Who wouldn’t, I mean, WHO COULDN’T love such a person?

I remember feeling that heady rush of worship for David Cassidy when I was 8 years old and he was starring as “Keith” in the 1970’s sitcom “The Partridge Family”. I’m not sure if “Keith” ever specifically addressed the issue of world peace during any of the half-hour episodes, but I would nevertheless have followed him anywhere and done anything he asked of me. And I wasn’t alone in my worship of Keith. His female fans were (and still are) legion.

The Muslims have their own version of Keith Partridge in the figure of the Mahdi. The Mahdi is a political, military and spiritual leader who is prophesied to emerge in the end-times, rule over the entire world, and usher in an age of peace and plenty. He’s supposed to be charming, handsome, brave, generous, and kind.

:: Work to be completed ::
Answer these questions about the passage on David Cassidy and the Mahdi.
1. How old was the narrator when David Cassidy was starring as "Keith"?
2. In which sitcom did he play that role?
3. Over what is the Mahdi prophesied to rule?

:: The data ::
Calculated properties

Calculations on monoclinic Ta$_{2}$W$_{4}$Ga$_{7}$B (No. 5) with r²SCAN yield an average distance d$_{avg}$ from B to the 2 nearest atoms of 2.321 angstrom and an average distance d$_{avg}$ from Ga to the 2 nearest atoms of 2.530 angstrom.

:: Reply to the task ::
1. 8 years old
2. "The Partridge Family"
3. The entire world